Item #60443 The Daughter of a Genius; A Tale for Youth. Mrs. Hoffland.
The Daughter of a Genius; A Tale for Youth

The Daughter of a Genius; A Tale for Youth

London: John Harris and Son, 1823. Item #60443

First Edition. Fair condition with wear and some foxing and staining.

Barbara Hofland (1770 – 4 November 1844) was an English writer of some 66 didactic, moral stories for children, and of schoolbooks and poetry. She was asked by John Soane to write a description of his still extant museum in London's Lincoln's Inn Fields.
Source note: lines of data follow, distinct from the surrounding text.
DFT results

ωB97M-V/SMD//B3LYP-D4 with 12 explicit outer waters gives the [Cu(C₂H₄NO₂)(OH)(H₂O)₂] species in an aqueous medium (square pyramidal, doublet, ligand bound by 1 amine N and 1 carboxyl O; ligand, in any protonation state: glycinate) a total intrinsic atomic orbital charge on the outer waters of -0.12 e.

CCSD(T)//PBE0-D3(BJ) gives the gas-phase reaction Al(NMe2)3 + NH3 → Al(NH2)(NMe2)2 + HNMe2 (remark: not checked against measurements) a reaction enthalpy at 298 K of -1.2 kJ/mol.

r2SCAN meta-GGA predicts that the 96 O atoms in a-InGaZnO₄ obtained at a quenching rate of 3 K ps⁻¹ (pristine structure from quench run 8) (remark: not checked against measurements; a learned potential made the glass) has a standard deviation over atoms of the initial-state O 1s shift of 0.33 eV, a lowest initial-state O 1s binding-energy shift (relative to their mean) of -0.75 eV and a highest initial-state O 1s binding-energy shift (relative to their mean) of 0.76 eV.

r²SCAN molecular dynamics predicts that the recoil ejection of H from the surface of H-Si(110) with one Si-H bond on each topmost Si atom (PKA: outermost H with 1 H–Si bond to the surface, E_PKA = 3.803 eV, direction: outward normal, cell: 1.25 nm², temperature: 0 K, one trajectory) has a greatest force pulling the H back of 2.75 eV/Å, a rise of the H at the greatest force of 0.62 Å, an angle of its flight from the normal (as the H comes clear) of 38 degrees, a kinetic energy of its lateral motion (as the H comes clear) of 0.13 eV, a kinetic energy of the slab (as the H comes clear) of 0.04 eV and a largest displacement in the slab (as the H comes clear) of 0.08 Å.

DFT (PBEsol) gives Te on Si's site next to a vacancy of Si in 4H-SiC [P63mc] (in the lowest form on its migration path) (remark: a rival form or path lies close; not checked against measurements) a relaxation volume (charge +1, Fermi level at the valence band top) of -1.2 Å³ and a relaxation volume (charge +1, Fermi level at the conduction band bottom) of -1.0 Å³.

r²SCAN+rVV10 + harmonic transition-state theory on rescaled r²SCAN geometries and vibrations gives migration of the nitrogen interstitial in cubic OsAl [Pm-3m] (p(NH₃) = p(H₂) = 1 bar, assuming a dilute solution and no compound formation) (remark: not checked against measurements) a log10 of the permeability in atoms/(m s) (100 °C) of -23.2, a log10 of the permeability in atoms/(m s) (400 °C) of -2.1 and a log10 of the permeability in atoms/(m s) (800 °C) of 8.0.

HSE06 on r²SCAN geometries gives an O atom (bonded to 1 In, 1 Ga and 2 Zn; 3.38 Å from the defect) at an O vacancy (charge 0; the missing O was bonded to 2 In and 1 Zn; nearest metals Zn at 1.7 Å, In at 1.9 Å, In at 2.1 Å, In at 3.3 Å and Zn at 3.5 Å) in amorphous mixed oxide of indium, gallium and zinc in the atomic proportions 2:1:3 (remark: such values missed their lab check; a learned potential made the glass; it may ionize in a larger cell) a quadrupole coupling C_Q of ¹⁷O of -1.62 MHz.

HSE06-D3(BJ)//r²SCAN+rVV10 predicts that the etch step CF4(g) → CF3 (on 1 O) + F (on 1 Ti) (CF4 breaking its C-F bond) on bare anatase TiO2(101) (1.16 nm² cell) (remark: not checked against measurements) has an activation barrier (from the adsorbed state) of 2.65 eV, a transition-state energy (relative to the separated reactants) of 2.43 eV, a reverse barrier of 3.63 eV and an overall barrier (largest rise from any state to a later one) of 2.65 eV.

transition-state theory on rev-vdW-DF2//r²SCAN+rVV10 gives the reaction Mo(NtBu)2(NMe2)2 → Mo(NtBu)2(NMe2)* + NMe2* (with further changes of bonds; Mo(NtBu)2(NMe2)2 = bis(tert-butylimido)bis(dimethylamido)molybdenum) on Cu₂O(100) with bridging OH at an areal density of 5.6/nm², standing in for copper's native oxide (1.43 nm² periodic slab, gas held at 10 Pa) (remark: this method missed its lab check on sticking probabilities; a lower path may exist; other bonds change too; the product can fall back, so it assumes a further step that takes 1 s; with estimated vibrations) a log10 of the net rate per site in s⁻¹, ignoring competing reactions (150 °C) of -7.4, a log10 of the net rate per site in s⁻¹, ignoring competing reactions (250 °C) of -7.2, a log10 of the net rate per site in s⁻¹, ignoring competing reactions (350 °C) of -7.3 and a log10 of the net rate per site in s⁻¹, ignoring competing reactions (450 °C) of -8.8.

transition-state theory on optB88-vdW//r²SCAN+rVV10 predicts that the reaction RuCp2 → C10H9Ru* + H* (by C-H scission; RuCp2 = bis(cyclopentadienyl)ruthenium) at a full inhibitor layer of butylphosphonic acid (bound by BuPO3H2 → PC4H10O3* + ½ H2; 5.4 per nm²), less one molecule per cell, on pristine Cu(111) (1.48 nm² periodic slab, gas held at 10 Pa) (remark: not checked against measurements; a higher saddle may lie on the way; an unconfirmed saddle; assumes that the H is carried off; the inhibitors move aside, over an unknown barrier; the reference layer relaxed to a lower form; with estimated vibrations) has a log10 of the net rate per site in s⁻¹, ignoring competing reactions (150 °C) of -39.3, a log10 of the net rate per site in s⁻¹, ignoring competing reactions (250 °C) of -31.7 and a log10 of the net rate per site in s⁻¹, ignoring competing reactions (350 °C) of -26.6.

PBEsol on r²SCAN geometries predicts that Ga on Mo's site at the stacking fault on (110) in MoSi2 [I4/mmm] (with a shift of 1/4[1-11]) (remark: not checked against measurements) has a segregation energy (on the site nearest the fault plane, negative if bound) of 0.124 eV and a segregation energy (on the lowest site near the fault, negative if bound) of -0.169 eV.

LAK + Boltzmann transport with a constant relaxation time gives hexagonal MgCo₆Ge₆ [P6/mmm] (r²SCAN geometry) (remark: the same calculation in r2SCAN missed its lab check on Hall coefficients for a constant mean free path; so anisotropic that a polycrystal's value can lie far from the mean) an ordinary weak-field Hall coefficient at 295 K (negative if electron-like) (field along a) of 2.20 ×10⁻¹⁰ m³/C, an ordinary weak-field Hall coefficient at 295 K (negative if electron-like) (field along c) of -10.1 ×10⁻¹⁰ m³/C and an ordinary weak-field Hall coefficient at 295 K (negative if electron-like) (averaged over directions) of -1.88 ×10⁻¹⁰ m³/C.

PBE0-D3(BJ)//ωB97X-D3(BJ) gives the gas-phase dissociative electron attachment e⁻ + borazine → H5B3N3 (SMILES [B]1NBNBN1) + H⁻ (remark: not checked against measurements) a thermochemical threshold energy at 0 K of 3.83 eV.

r2SCAN meta-GGA gives CsCl-type RuAl(110) with one adsorbed F atom per cell (101 Å² surface cell) a mean Al-F bond length between added atoms and the substrate of 1.77 Å and a mean Ru-F bond length between added atoms and the substrate of 2.41 Å.

r2SCAN meta-GGA gives intact Al–O bond near the amorphous Al₂O₃/amorphous InGaZnO₄ interface (0.1 Å into the amorphous InGaZnO4 from interface 1, total charge 0, reaction: Al-O + H2 → Al-H + H-O) (remark: one path at one site in one model; the bonds that change differ from those named; not checked against measurements) an energy of the initial state relative to the neutral site alone and H2 in the gas of 0.48 eV and an energy of the final state relative to the neutral site alone and H2 in the gas of 2.16 eV.

HSE06 hybrid DFT gives substitutional nitrogen on the oxygen site (N_O) in m-ZrO₂ (charge +2, spin 1/2, on the O site with 3 Zr at a mean 2.09 Å, about C1 symmetry, nucleus: N with 1 O at 1.38 Å and 2 Zr at 2.15 to 2.26 Å, part of the defect and with the most spin) a net p spin on the atom (in its PAW sphere) of 0.517 electrons.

Born Barbara Wreaks or Wreakes, her father Robert Wreakes was a Sheffield manufacturer, but he died when she was three and she was raised by a maiden aunt. She began writing for the local paper and started a milliner's shop, but she sold it when she married the businessman Thomas Bradshawe Hoole in 1796, only to be widowed two years later with an infant son.[1]

She went to live with her mother-in-law in Attercliffe, and supported herself partly from generous subscriptions given for a book of her poetry.[2] In 1809 she opened a girls' boarding school at Grove House, Harrogate and developed it as a ladies' finishing school, a forerunner to what is now Harrogate College[citation needed], but she kept it only until 1811, when she moved to London.

In 1810 Barbara Wreaks married the landscape artist Thomas Christopher Hofland (1777–1843). Although her new husband had a good local reputation and had exhibited at the Royal Academy, his wife's writings were to remain the main source of family income. In 1816 she was living in Newman Street, north of Oxford Street,[3] but they moved to Twickenham that year.

Her son Frederic, an Anglican priest, predeceased her in 1832, as did her husband in 1843. She died on 4 November 1844 and was buried at Richmond, Surrey.[1][4][5][6] Her life by Thomas Ramsay was published in 1849.[7]

During her writing life, Hofland became a friend of the architect John Soane, who asked her to provide a description of his museum in Lincoln's Inn Fields,[8] and of the writers Maria Edgeworth and Mary Russell Mitford. Her first story, The History of an Officer's Widow (1809), earned her £6 from John Harris, a London publisher. One of her many popular books (as Mrs. Hofland) was The Blind Farmer and His Children (1816). Her most popular children's book was The Son of a Genius, about an impulsive artist, which may contain autobiographical elements. It had been reprinted at least 14 times in England by 1841, as well as nine times in America, and in translations into French and other languages. Most of her works depict the struggles of a Christian family against hardships.[5] Hofland's Tales of the Priory (1820), Tales of the Manor (1822) and Self-Denial (1835) can be read online,[9] as can The Young Crusoe (1828),[10] and a number of others.[11] She also wrote geographical and topographical books for teaching purposes, and a longer work in verse: A Season at Harrogate (1812).[12]

Hofland wrote a description and a poem on Whiteknights Park, the seat of the 5th Duke of Marlborough. The text, the drawings and etchings by her husband and the money they invested in publishing and printing were never reimbursed by the "profligate" duke.[13].